An Alaska Airlines Boeing 737 Max 9 suffered a “pressurisation issue” after a window and parts of the fuselage blew out shortly after take-off. 

The incident occurred shortly after the aircraft (N704AL) departed Portland, Oregon on 5 January as flight 1282 bound for Ontario, California. 

Screenshot 2024-01-06 at 1.46.28 PM

Source: Screengrab via social media

Social media footage shows a part of the Alaska Airlines 737 Max’s wall missing.

According to flight tracking data, the aircraft, which was carrying 171 passengers and six crew members, took off from Portland at around 17:06 local time, reaching a maximum altitude of around 16,300ft. It made an emergency landing back at Portland at around 17:26. 

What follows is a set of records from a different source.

First-principles data

crystal & space group & system & functional & remark & result \\
\hline
hexagonal Mn$_{3}$N & #182 & - & PBEsol & - & density of states within about 0.2 eV of the Fermi level 1.259 states/eV per atom; spin polarisation near the Fermi level 18.62 %; largest spin moment on one atom 0.862 μB \\
Bi5As4Te & Immm & - & SCAN & - & density of states within about 0.2 eV of the Fermi level 0.356 states/eV per atom \\
rhombohedral Sn$_{2}$Se$_{3}$ & #166 & same cell size and shape as Sn$_{2}$Te$_{3}$ & HSE06 & doubtful & density of states within about 0.2 eV of the Fermi level 0.102 states/eV per atom \\
trigonal In$_{3}$AlN$_{3}$As & #156 & same cell size and shape as In$_{3}$AlN$_{3}$P & PBEsol & - & density of states within about 0.2 eV of the Fermi level 0.159 states/eV per atom \\
orthorhombic TiCu$_{2}$ & #63 & - & r²SCAN & - & density of states within about 0.2 eV of the Fermi level 0.570 states/eV per atom; spin polarisation near the Fermi level 4.17 %; largest spin moment on one atom 0.728 μB \\
tetragonal PbCdTe$_{2}$ & #123 & - & r²SCAN & - & density of states within about 0.2 eV of the Fermi level 0.342 states/eV per atom \\
YSc4Ni5 & P4/mmm & on the lattice of YSc4Ir5 & PBEsol & doubtful & density of states within about 0.2 eV of the Fermi level 0.741 states/eV per atom \\
orthorhombic Nb$_{3}$BC$_{3}$ & #44 & - & HSE06 & - & density of states within about 0.2 eV of the Fermi level 0.291 states/eV per atom \\
cubic ZrTiIr$_{6}$ & #225 & uniaxial strain ε = -1.6% along [001] & PBEsol & - & density of states within about 0.2 eV of the Fermi level 0.712 states/eV per atom; energy relative to the unstrained cell 3.327 meV/atom; uniaxial stress, positive in tension -4.709 GPa \\
Fe4Co4PtNi & Amm2 & at 10 GPa & LDA & - & density of states within about 0.2 eV of the Fermi level 1.460 states/eV per atom; spin polarisation near the Fermi level 9.75 %; largest spin moment on one atom 2.422 μB \\
cubic PdAu & #221 & - & r²SCAN & - & density of states within about 0.2 eV of the Fermi level 0.713 states/eV per atom; mean Fermi velocity 4.605 10⁵ m/s \\
Sc4SnSiS2 & I-4m2 & - & PBEsol & - & density of states within about 0.2 eV of the Fermi level 0.257 states/eV per atom \\
rhombohedral Hf$_{3}$Ru$_{4}$Zn & #166 & +3% (0001) biaxial strain, out-of-plane dimension fixed & HSE06 & - & density of states within about 0.2 eV of the Fermi level 0.371 states/eV per atom; energy relative to the unstrained cell 39.30 meV/atom; mean in-plane stress, positive in tension 12.32 GPa \\
trigonal PtCu$_{3}$Al$_{6}$ & #156 & +1.2% (0001) biaxial strain & AM05 & - & density of states within about 0.2 eV of the Fermi level 0.287 states/eV per atom \\
Zr3NbTi2Ge4 & Amm2 & -0.8% biaxial strain in the (100) plane & PBEsol+SOC & - & density of states within about 0.2 eV of the Fermi level 0.864 states/eV per atom \\
Sr4AuIn3 & Pmm2 & - & HSE06 & - & density of states within about 0.2 eV of the Fermi level 0.596 states/eV per atom \\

Alaska says the aircraft landed safely and that there were no reports of injuries. It adds: “The safety of our guests and employees is always our primary priority, so while this type of occurrence is rare, our flight crew was trained and prepared to safely manage the situation.” 

Social media footage shows a chunk of the aircraft’s left side wall missing, with oxygen masks deployed. Local media footage suggest it was the aircraft’s deactivated mid-aft door that blew out. 

In separate statements, the US Federal Aviation Administration (FAA) and National Transportation Safety Board (NTSB) are investigating the incident. 

The FAA adds that the aircraft “returned safely…after the crew reported a pressurisation issue”. 

Boeing says it is “working to gather more information” and is contact with Alaska. The airframer adds: “A Boeing technical team stands ready to support the investigation.” 

According to Cirium fleets data, the aircraft (MSN67501) is less than three months old, having been delivered to Alaska in mid-October 2023. The jet, which seats 178 passengers, is powered by two CFM International Leap-1B28 engines. 


Source: Creative Commons

Alaska Airlines has 65 737 Max 9s in service.

Alaska has a fleet of 65 Max 9s in service, with another 27 examples on order. The airline also has a sole Max 8 in service, as well as commitments for nine Max 8s and 43 Max 10s. 

The incident comes about a week after Boeing urged airlines to inspect 737 Max jets for a potentially loose bolt in the type’s rudder control system. The FAA, which is closely monitoring the inspections, said it would consider taking further actions “based on any discovery of loose or missing hardware”.